A new report launched by the World Economic Forum calls for international financial institutions to develop new tools and products to close the infrastructure gap in emerging and developing economies. The report, Risk Mitigation Instruments in Infrastructure: Gap Assessment, offers a framework for institutions to assess gaps in the provision of risk-mitigation instruments and to mobilize much-needed long-term infrastructure investment in emerging and developing economies.
According to G20 estimates, the operational commitments of major regional multilateral development banks and the World Bank Group total an estimated $80-90 billion. Despite the substantial balance sheet potential, the banks’ operations cover less than 10% of the infrastructure financing gap for emerging markets, which is estimated at $1‑1.5 trillion a year.
“International financial institutions are important in bridging the tremendous infrastructure investment gap in developing and emerging countries,” said Michael Drexler, Head of Investors Industries at the World Economic Forum. “The report finds that those instruments are not being used broadly enough and we believe there remains great potential for further development.
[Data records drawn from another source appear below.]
Relaxed structures from a DFT study of Ta substituting for Rh at the Σ5 (310)[001] symmetric tilt grain boundary in CsCl-type RhAl

They can include metastable forms and reference structures, such as a clean host or a free molecule. Learned potentials proposed many of the starting structures, and made any amorphous part.

A slab (Al78Rh77Ta), relaxed in r2SCAN with the first 24 atoms held:
156
Lattice="8.9356 0 0 0 9.419 0 0 0 38.47" pbc="T T F"
Al 1.491 3.22 15.878
Al 4.47 3.22 15.878
Al 7.448 3.22 15.878
Rh 0.002 1.298 16.538
Rh 2.98 1.298 16.538
Rh 5.959 1.298 16.538
Al 1.491 6.065 16.52
Al 4.47 6.065 16.52
Al 7.448 6.065 16.52
Rh 0.002 4.334 17.822
Rh 2.98 4.334 17.822
Rh 5.959 4.334 17.822
Al 1.491 8.882 17.813
Al 4.47 8.882 17.813
Al 7.448 8.882 17.813
Rh 0.002 1.294 19.109
Rh 2.98 1.294 19.109
Rh 5.959 1.294 19.109
Al 1.491 6.041 19.126
Al 4.47 6.041 19.126
Al 7.448 6.041 19.126
Al 1.491 3.213 19.758
Al 4.47 3.213 19.758
Al 7.448 3.213 19.758
Al 1.492 3.184 6.508
Al 4.47 3.184 6.508
Al 7.449 3.184 6.508
Rh 0.002 1.374 7.343
Rh 2.981 1.374 7.343
Rh 5.959 1.374 7.343
Al 1.491 8.889 8.114
Al 4.47 8.889 8.114
Al 7.448 8.889 8.114
Rh 0.003 4.237 8.2
Rh 2.981 4.237 8.2
Rh 5.96 4.237 8.2
Al 1.491 2.374 9.123
Al 4.47 2.374 9.122
Al 7.448 2.374 9.123
Rh 0.001 7.11 9.135
Rh 2.979 7.11 9.135
Rh 5.958 7.11 9.135
Al 1.491 5.227 9.983
Al 4.47 5.227 9.983
Al 7.448 5.227 9.983
Rh 0.002 0.483 10.09
Rh 2.98 0.483 10.09
Rh 5.959 0.483 10.09
Al 1.491 7.981 10.947
Al 4.469 7.981 10.947
Al 7.448 7.981 10.947
Rh 0.002 3.311 11.011
Rh 2.981 3.311 11.011
Rh 5.959 3.311 11.011
Al 1.491 1.413 11.94
Al 4.469 1.413 11.94
Al 7.448 1.413 11.94
Rh 0.002 6.096 11.978
Rh 2.98 6.096 11.978
Rh 5.959 6.096 11.978
Al 1.491 4.203 12.873
Al 4.47 4.203 12.873
Al 7.448 4.203 12.873
Rh 0.002 8.922 12.862
Rh 2.98 8.922 12.862
Rh 5.959 8.922 12.862
Rh 0.002 2.344 13.82
Rh 2.98 2.344 13.82
Rh 5.959 2.344 13.82
Al 1.491 7.047 13.834
Al 4.469 7.048 13.834
Al 7.448 7.048 13.834
Al 1.491 0.436 14.751
Al 4.469 0.436 14.751
Al 7.448 0.436 14.751
Rh 0.002 5.09 14.783
Rh 2.98 5.09 14.783
Rh 5.959 5.09 14.783
Rh 0.002 7.951 15.737
Rh 2.98 7.951 15.736
Rh 5.959 7.951 15.736
Rh 0.001 7.935 19.902
Rh 2.979 7.935 19.902
Rh 5.959 7.935 19.903
Al 1.49 0.422 20.874
Al 4.469 0.421 20.873
Al 7.449 0.422 20.874
Rh 0.002 5.078 20.885
Rh 2.98 5.08 20.887
Rh 5.959 5.08 20.887
Rh 0.002 2.322 21.842
Rh 2.979 2.322 21.837
Rh 5.959 2.322 21.837
Al 1.49 7.029 21.794
Al 4.47 7.03 21.794
Al 7.449 7.029 21.794
Al 1.491 4.175 22.771
Al 4.47 4.175 22.77
Al 7.448 4.175 22.771
Rh 0.002 8.909 22.784
Rh 2.979 8.911 22.78
Rh 5.961 8.911 22.781
Al 1.491 1.39 23.695
Al 4.47 1.389 23.69
Al 7.448 1.39 23.695
Rh 0.002 6.086 23.7
Rh 2.98 6.089 23.699
Rh 5.96 6.09 23.699
Al 4.47 7.987 24.643
Rh 0.002 3.265 24.671
Rh 2.979 3.261 24.657
Rh 5.96 3.261 24.656
Al 1.487 7.978 24.655
Al 7.453 7.978 24.655
Rh 0.002 0.461 25.605
Rh 2.98 0.456 25.601
Rh 5.96 0.456 25.602
Al 1.492 5.159 25.591
Al 4.47 5.161 25.585
Al 7.448 5.159 25.591
Rh 2.991 7.062 26.518
Rh 5.949 7.063 26.518
Al 1.485 2.326 26.584
Al 4.47 2.314 26.556
Al 7.455 2.326 26.583
Rh 0.003 7.061 26.556
Rh 2.999 4.197 27.434
Rh 5.941 4.197 27.433
Rh 0.002 4.206 27.467
Al 1.483 8.983 27.497
Al 4.47 8.959 27.528
Al 7.457 8.983 27.497
Al 1.573 6.053 28.345
Al 7.367 6.053 28.345
Al 4.47 6.147 28.438
Rh 2.991 1.459 28.507
Rh 5.95 1.46 28.507
Rh 0.003 1.444 28.571
Rh 2.904 8.038 29.308
Rh 6.037 8.038 29.308
Al 1.501 3.374 29.439
Al 7.439 3.374 29.438
Al 4.47 3.341 29.491
Ta 0.003 7.922 29.686
Rh 2.977 5.224 30.207
Rh 5.963 5.223 30.207
Rh 0.002 5.388 30.212
Al 4.471 0.397 30.351
Al 1.622 0.648 30.465
Al 7.318 0.648 30.465
Al 4.47 6.987 31.245
Al 1.699 6.769 31.631
Al 7.242 6.768 31.632
Rh 0.003 8.715 31.895
Rh 2.995 8.804 32.042
Rh 5.947 8.803 32.042

A slab (Al78Rh77Ta), relaxed in r2SCAN with the first 24 atoms held:
156
Lattice="8.9356 0 0 0 9.419 0 0 0 38.47" pbc="T T F"
Al 1.491 3.22 15.878
Al 4.47 3.22 15.878
Al 7.448 3.22 15.878
Rh 0.002 1.298 16.538
Rh 2.98 1.298 16.538
Rh 5.959 1.298 16.538
Al 1.491 6.065 16.52
Al 4.47 6.065 16.52
Al 7.448 6.065 16.52
Rh 0.002 4.334 17.822
Rh 2.98 4.334 17.822
Rh 5.959 4.334 17.822
Al 1.491 8.882 17.813
Al 4.47 8.882 17.813
Al 7.448 8.882 17.813
Rh 0.002 1.294 19.109
Rh 2.98 1.294 19.109
Rh 5.959 1.294 19.109
Al 1.491 6.041 19.126
Al 4.47 6.041 19.126
Al 7.448 6.041 19.126
Al 1.491 3.213 19.758
Al 4.47 3.213 19.758
Al 7.448 3.213 19.758
Al 7.431 3.05 6.356
Al 1.508 3.051 6.358
Al 4.47 3.179 6.527
Rh 0.002 1.355 7.345
Rh 2.99 1.355 7.346
Rh 5.949 1.355 7.345
Ta -0.001 4.687 7.97
Al 1.478 8.853 8.091
Al 4.469 8.854 8.095
Al 7.462 8.854 8.092
Rh 2.848 4.223 8.166
Rh 6.093 4.222 8.167
Al 1.475 2.357 9.097
Al 4.47 2.374 9.108
Al 7.464 2.356 9.097
Rh 0.003 6.984 9.092
Rh 2.967 7.091 9.123
Rh 5.973 7.09 9.123
Al 4.47 5.199 9.912
Rh 0.002 0.46 10.092
Rh 2.978 0.467 10.08
Rh 5.96 0.466 10.079
Al 1.563 5.222 10.127
Al 7.376 5.223 10.129
Rh 0.002 3.332 10.948
Al 4.47 7.968 10.936
Al 7.438 7.981 10.949
Rh 2.995 3.294 10.995
Rh 5.945 3.294 10.995
Al 1.502 7.981 10.95
Al 1.487 1.409 11.929
Al 4.47 1.391 11.936
Al 7.451 1.409 11.929
Rh 0.002 6.118 11.99
Rh 3 6.093 12.001
Rh 5.939 6.093 12.002
Al 1.491 4.195 12.873
Al 4.47 4.189 12.877
Al 7.448 4.195 12.873
Rh 0.002 8.924 12.863
Rh 2.982 8.918 12.863
Rh 5.956 8.918 12.863
Rh 0.001 2.345 13.798
Rh 2.979 2.338 13.811
Rh 5.96 2.338 13.811
Al 1.495 7.05 13.844
Al 7.445 7.05 13.844
Al 4.47 7.055 13.859
Al 1.49 0.437 14.751
Al 4.469 0.437 14.754
Al 7.449 0.437 14.751
Rh 0.002 5.09 14.778
Rh 2.98 5.086 14.787
Rh 5.959 5.087 14.787
Rh 0.002 7.951 15.737
Rh 2.979 7.952 15.742
Rh 5.961 7.953 15.742
Rh 0.001 7.934 19.903
Rh 2.98 7.934 19.903
Rh 5.958 7.934 19.903
Al 1.491 0.421 20.873
Al 4.469 0.422 20.873
Al 7.448 0.421 20.873
Rh 0.001 5.079 20.886
Rh 2.98 5.079 20.886
Rh 5.959 5.079 20.886
Rh 0.002 2.323 21.837
Rh 2.98 2.323 21.837
Rh 5.959 2.323 21.837
Al 1.491 7.028 21.794
Al 4.47 7.028 21.794
Al 7.448 7.028 21.794
Al 1.491 4.175 22.771
Al 4.47 4.175 22.771
Al 7.448 4.175 22.771
Rh 0.002 8.91 22.78
Rh 2.981 8.91 22.781
Rh 5.959 8.91 22.78
Al 1.491 1.391 23.689
Al 4.47 1.391 23.69
Al 7.448 1.391 23.689
Rh 0.002 6.085 23.697
Rh 2.981 6.085 23.697
Rh 5.96 6.085 23.697
Al 1.492 7.977 24.648
Al 4.47 7.977 24.648
Al 7.449 7.977 24.648
Rh 0.003 3.262 24.661
Rh 2.981 3.262 24.661
Rh 5.96 3.262 24.661
Rh 0.002 0.46 25.595
Rh 2.981 0.46 25.595
Rh 5.959 0.46 25.595
Al 1.492 5.153 25.597
Al 4.47 5.153 25.597
Al 7.449 5.153 25.597
Rh 0.002 7.049 26.517
Rh 2.981 7.049 26.517
Rh 5.959 7.049 26.517
Al 1.492 2.33 26.575
Al 4.47 2.33 26.575
Al 7.449 2.33 26.575
Rh 0.002 4.204 27.45
Rh 2.981 4.204 27.45
Rh 5.96 4.204 27.45
Al 1.492 8.969 27.48
Al 4.47 8.969 27.48
Al 7.449 8.969 27.48
Al 1.491 6.104 28.409
Al 4.47 6.104 28.409
Al 7.448 6.104 28.409
Rh 0.003 1.448 28.511
Rh 2.982 1.448 28.511
Rh 5.96 1.449 28.511
Rh 0.003 8.019 29.273
Rh 2.981 8.019 29.273
Rh 5.96 8.019 29.273
Al 1.492 3.328 29.482
Al 4.47 3.329 29.482
Al 7.449 3.328 29.482
Rh 0.002 5.222 30.191
Rh 2.98 5.222 30.191
Rh 5.959 5.222 30.191
Al 1.492 0.412 30.342
Al 4.471 0.412 30.342
Al 7.449 0.412 30.342
Al 1.492 6.961 31.216
Al 4.47 6.961 31.216
Al 7.449 6.961 31.216
Rh 0.003 8.767 31.98
Rh 2.981 8.766 31.98
Rh 5.96 8.767 31.98

A slab (Al78Rh77Ta), relaxed in r2SCAN with the first 24 atoms held:
156
Lattice="8.9356 0 0 0 9.419 0 0 0 38.47" pbc="T T F"
Al 1.491 3.22 15.878
Al 4.47 3.22 15.878
Al 7.448 3.22 15.878
Rh 0.002 1.298 16.538
Rh 2.98 1.298 16.538
Rh 5.959 1.298 16.538
Al 1.491 6.065 16.52
Al 4.47 6.065 16.52
Al 7.448 6.065 16.52
Rh 0.002 4.334 17.822
Rh 2.98 4.334 17.822
Rh 5.959 4.334 17.822
Al 1.491 8.882 17.813
Al 4.47 8.882 17.813
Al 7.448 8.882 17.813
Rh 0.002 1.294 19.109
Rh 2.98 1.294 19.109
Rh 5.959 1.294 19.109
Al 1.491 6.041 19.126
Al 4.47 6.041 19.126
Al 7.448 6.041 19.126
Al 1.491 3.213 19.758
Al 4.47 3.213 19.758
Al 7.448 3.213 19.758
Al 7.448 3.155 6.389
Al 1.545 3.195 6.466
Al 4.417 3.196 6.466
Rh 2.981 1.373 7.319
Rh 0.019 1.463 7.322
Rh 5.942 1.463 7.321
Ta 7.449 6.139 7.287
Rh 5.97 4.327 8.11
Rh 8.927 4.327 8.109
Al 1.497 8.905 8.059
Al 4.464 8.905 8.059
Al 7.449 9.016 8.053
Rh 2.98 4.245 8.193
Rh 5.982 7.1 9.045
Rh 8.915 7.099 9.046
Al 1.53 2.347 9.121
Al 4.431 2.347 9.121
Al 7.448 2.371 9.102
Rh 2.981 7.128 9.129
Al 1.507 5.231 9.994
Al 4.454 5.231 9.994
Rh 0.006 0.452 10.056
Rh 2.98 0.476 10.082
Rh 5.954 0.452 10.055
Al 7.448 5.187 10.086
Rh 0.009 3.301 10.964
Rh 2.981 3.31 11.005
Rh 5.952 3.301 10.964
Al 1.523 7.99 10.976
Al 4.438 7.99 10.976
Al 7.448 7.988 10.963
Al 1.493 1.406 11.94
Al 4.468 1.405 11.939
Al 7.448 1.403 11.925
Rh 0.011 6.105 11.952
Rh 2.981 6.09 11.982
Rh 5.951 6.105 11.952
Al 1.49 4.196 12.877
Al 4.471 4.196 12.877
Al 7.448 4.195 12.871
Rh 0.002 8.922 12.852
Rh 2.98 8.924 12.874
Rh 5.958 8.921 12.852
Rh 2.98 2.338 13.813
Rh 5.961 2.337 13.801
Rh 8.935 2.338 13.801
Al 1.492 7.045 13.846
Al 4.469 7.045 13.846
Al 7.448 7.045 13.837
Al 1.488 0.436 14.759
Al 4.472 0.436 14.76
Al 7.448 0.435 14.755
Rh 0 5.09 14.769
Rh 2.981 5.088 14.781
Rh 5.96 5.09 14.77
Rh 0.001 7.949 15.731
Rh 2.981 7.949 15.741
Rh 5.96 7.949 15.731
Rh 0.001 7.935 19.903
Rh 2.979 7.934 19.901
Rh 5.959 7.935 19.903
Al 1.491 0.421 20.875
Al 4.47 0.421 20.875
Al 7.448 0.421 20.875
Rh 0.001 5.082 20.89
Rh 2.98 5.08 20.886
Rh 5.959 5.08 20.887
Rh 0.002 2.321 21.831
Rh 2.98 2.324 21.838
Rh 5.958 2.324 21.839
Al 1.49 7.03 21.796
Al 4.47 7.03 21.795
Al 7.449 7.03 21.797
Al 1.491 4.174 22.771
Al 4.47 4.176 22.772
Al 7.449 4.175 22.771
Rh 0.002 8.912 22.788
Rh 2.98 8.909 22.781
Rh 5.96 8.909 22.782
Al 1.491 1.391 23.69
Al 4.47 1.391 23.691
Al 7.449 1.391 23.69
Rh 0.002 6.087 23.703
Rh 2.98 6.087 23.696
Rh 5.96 6.087 23.697
Rh 0.002 3.255 24.652
Rh 2.981 3.265 24.663
Rh 5.96 3.265 24.663
Al 1.489 7.977 24.656
Al 4.47 7.976 24.655
Al 7.451 7.977 24.657
Rh 0.002 0.462 25.617
Rh 2.978 0.461 25.592
Rh 5.961 0.461 25.592
Al 1.49 5.157 25.594
Al 4.47 5.162 25.59
Al 7.45 5.157 25.594
Rh 0.002 7.047 26.533
Rh 2.974 7.05 26.52
Rh 5.966 7.05 26.52
Al 1.49 2.332 26.578
Al 4.47 2.332 26.576
Al 7.45 2.333 26.578
Rh 2.982 4.212 27.446
Rh 5.957 4.212 27.446
Rh 0.002 4.227 27.455
Al 1.49 8.979 27.486
Al 4.47 8.969 27.473
Al 7.45 8.979 27.486
Al 4.47 6.115 28.388
Rh 2.988 1.439 28.502
Rh 5.953 1.439 28.502
Al 1.451 6.071 28.465
Al 7.488 6.071 28.466
Rh 0.002 1.522 28.579
Rh 0.003 8.002 29.258
Rh 2.978 8.012 29.266
Rh 5.962 8.012 29.267
Al 1.526 3.387 29.424
Al 7.413 3.387 29.424
Al 4.47 3.295 29.508
Rh 3.002 5.219 30.173
Rh 5.937 5.219 30.174
Al 1.492 0.413 30.351
Al 4.47 0.4 30.357
Al 7.448 0.413 30.351
Al 1.517 6.933 31.136
Al 7.423 6.933 31.137
Al 4.469 6.954 31.239
Rh 0.002 8.659 31.965
Rh 2.966 8.746 31.981
Rh 5.974 8.745 31.98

The views of sophisticated investors controlling over $2 trillion in assets give good direction on how to create the necessary conditions for increased investment in infrastructure.”
The report outlines input from more than 40 institutional and private investors with total assets under management exceeding $2 trillion, as well as feedback from project developers and construction companies, global banking institutions, insurance and reinsurance companies, international financial institutions and professional services firms.
Specifically, the report identifies four key areas of action – addressed to international financial institutions and the broader infrastructure investment market – to allow for a significant scale-up of risk mitigation instruments: International financial institutions should review their existing instruments with the goal of arriving at a limited number of common, standardized products that are available globally through the relevant local/regional partner; The creation of a tradable infrastructure debt asset class is recommended by increasing standardization in the underlying debt instruments and related disclosure requirements; A harmonized dispute resolution mechanism should be established; A global/regional risk mitigation facility is needed.
“Given their importance to global infrastructure investment and the mitigation of several risks for investors, international financial institutions could move towards processes that allow a sizeable scale-up of risk mitigation instruments that the market wants to use,” said Thomas Maier, Managing Director for Infrastructure at the European Bank for Reconstruction and Development.
Guido Fürer, Swiss Re’s Group Chief Investment Officer and contributor to the report, added, “To address the infrastructure gap of the developing world by channelling institutional investors’ capital, it is necessary to move towards more standardized financial market instruments. Establishing a tradable infrastructure asset class would provide a major risk mitigation strategy for long-term investors.”